Make tracking fully instance-based by passing to engine adapter

treysp · treysp · commit 2bbbe75bd46b · 2025-08-26T10:28:45.000-05:00
diff --git a/.circleci/continue_config.yml b/.circleci/continue_config.yml
@@ -297,8 +297,8 @@ workflows:
           name: cloud_engine_<< matrix.engine >>
           context:
             - sqlmesh_cloud_database_integration
-          requires:
-            - engine_tests_docker
+          # requires:
+          #   - engine_tests_docker
           matrix:
             parameters:
               engine:
@@ -310,10 +310,10 @@ workflows:
                 - athena
                 - fabric
                 - gcp-postgres
-          filters:
-            branches:
-              only:
-                - main
+          # filters:
+          #   branches:
+          #     only:
+          #       - main
       - ui_style
       - ui_test
       - vscode_test
diff --git a/sqlmesh/core/engine_adapter/base.py b/sqlmesh/core/engine_adapter/base.py
@@ -135,6 +135,7 @@ def __init__(
         shared_connection: bool = False,
         correlation_id: t.Optional[CorrelationId] = None,
         schema_differ_overrides: t.Optional[t.Dict[str, t.Any]] = None,
+        query_execution_tracker: t.Optional[QueryExecutionTracker] = None,
         **kwargs: t.Any,
     ):
         self.dialect = dialect.lower() or self.DIALECT
@@ -158,6 +159,7 @@ def __init__(
         self._multithreaded = multithreaded
         self.correlation_id = correlation_id
         self._schema_differ_overrides = schema_differ_overrides
+        self._query_execution_tracker = query_execution_tracker
 
     def with_settings(self, **kwargs: t.Any) -> EngineAdapter:
         extra_kwargs = {
@@ -2448,15 +2450,17 @@ def _log_sql(
     def _record_execution_stats(
         self, sql: str, rowcount: t.Optional[int] = None, bytes_processed: t.Optional[int] = None
     ) -> None:
-        QueryExecutionTracker.record_execution(sql, rowcount, bytes_processed)

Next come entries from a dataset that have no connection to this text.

Formula & Symmetry & Method & Remark & Highest zone-center phonon [cm⁻¹] \\
\hline
PrNi2P2O8 & P-1, no. 2 & ML-r²SCAN+U & without LO-TO splitting & 1138 \\
Ti9S2 & Immm, no. 71 & ML-r2SCAN & without LO-TO splitting & 405 \\
Y2Mg3Bi4O12 & P-1 & ML-HSEsol & without LO-TO splitting & 671 \\
Hf4SbO6(AsO4)3 & Cm & ML-r2SCAN & without LO-TO splitting & 982 \\
C5W2O12 & C2/m, no. 12 & ML-PBEsol+U & without LO-TO splitting & 1724 \\
Ti5Si3 (pentatitanium trisilicide) & P6_3/mcm, no. 193 & ML-r2SCAN & without LO-TO splitting & 453 \\
Sn2Ni9Hf & P4/mmm, no. 123 & ML-r2SCAN & without LO-TO splitting & 290 \\
LaVO3 (lanthanum vanadite) & P1, no. 1 & ML-r2SCAN & without LO-TO splitting & 671 \\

+        if self._query_execution_tracker:
+            self._query_execution_tracker.record_execution(sql, rowcount, bytes_processed)
 
     def _execute(self, sql: str, track_rows_processed: bool = False, **kwargs: t.Any) -> None:
         self.cursor.execute(sql, **kwargs)
 
         if (
             self.SUPPORTS_QUERY_EXECUTION_TRACKING
             and track_rows_processed
-            and QueryExecutionTracker.is_tracking()
+            and self._query_execution_tracker
+            and self._query_execution_tracker.is_tracking()
         ):
             if (
                 rowcount := getattr(self.cursor, "rowcount", None)

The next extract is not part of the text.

| Compound | Symmetry | Method | 400–700 nm absorption cross section per volume of a sphere in water in the small-particle limit [μm²/μm³] |
|---|---|---|---|
| Ca2CoGe | R3m | ML-r2SCAN+rVV10 | 38.2 |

diff --git a/sqlmesh/core/engine_adapter/bigquery.py b/sqlmesh/core/engine_adapter/bigquery.py
@@ -23,7 +23,6 @@
 )
 from sqlmesh.core.node import IntervalUnit
 from sqlmesh.core.schema_diff import TableAlterOperation, NestedSupport
-from sqlmesh.core.snapshot.execution_tracker import QueryExecutionTracker
 from sqlmesh.utils import optional_import, get_source_columns_to_types
 from sqlmesh.utils.date import to_datetime
 from sqlmesh.utils.errors import SQLMeshError
@@ -1097,7 +1096,11 @@ def _execute(
         self.cursor._set_rowcount(query_results)

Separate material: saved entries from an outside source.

formula; symmetry; case; functional; remark; result
monoclinic Be2Sr4GeSi3O14; Cm, #8; -; ML-r²SCAN; -; formation energy -3.06 eV/atom
GaCuSi2; Fd-3m; (110) surface; ML-r²SCAN; -; surface formation energy 0.78 J/m^2
OsIrZnP7; P1; -; ML-r²SCAN; -; ε∞ (r2SCAN) 15.1
monoclinic NbBe2N3; C2/c, #15; (110)-oriented surface, from the bulk band edges; ML-HSE06; -; ionization potential 6.06 eV
Hg0.5Cd0.5Se0.6875Te0.3125/InAlAs (In fraction 0.375) heterostructure, strained to InAs0.9375Sb0.0625 (110); -; -; ML-HSE06 with spin–orbit coupling; this method failed a lab check; VBO (Hg0.5Cd0.5Se0.6875Te0.3125 − In0.375Al0.625As) 0.03 eV
orthorhombic InICl2; Pnma, #62; (010)-oriented surface; ML-r2SCAN+rVV10; -; ionization potential 7.34 eV
cubic ordered Mg0.75Zn0.25Se; P-43m, #215; -; ML-optB86b-vdW; -; formation energy -1.14 eV/atom
TaNi3 on ZnS(110); -; -; ML-r²SCAN; -; areal energy density of the interface 1.34 J/m^2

         self.cursor._set_description(query_results.schema)
 
-        if track_rows_processed and QueryExecutionTracker.is_tracking():
+        if (
+            track_rows_processed
+            and self._query_execution_tracker
+            and self._query_execution_tracker.is_tracking()
+        ):
             num_rows = None
             if query_job.statement_type == "CREATE_TABLE_AS_SELECT":
                 # since table was just created, number rows in table == number rows processed
@@ -1106,7 +1109,9 @@ def _execute(
             elif query_job.statement_type in ["INSERT", "DELETE", "MERGE", "UPDATE"]:
                 num_rows = query_job.num_dml_affected_rows
 
-            QueryExecutionTracker.record_execution(sql, num_rows, query_job.total_bytes_processed)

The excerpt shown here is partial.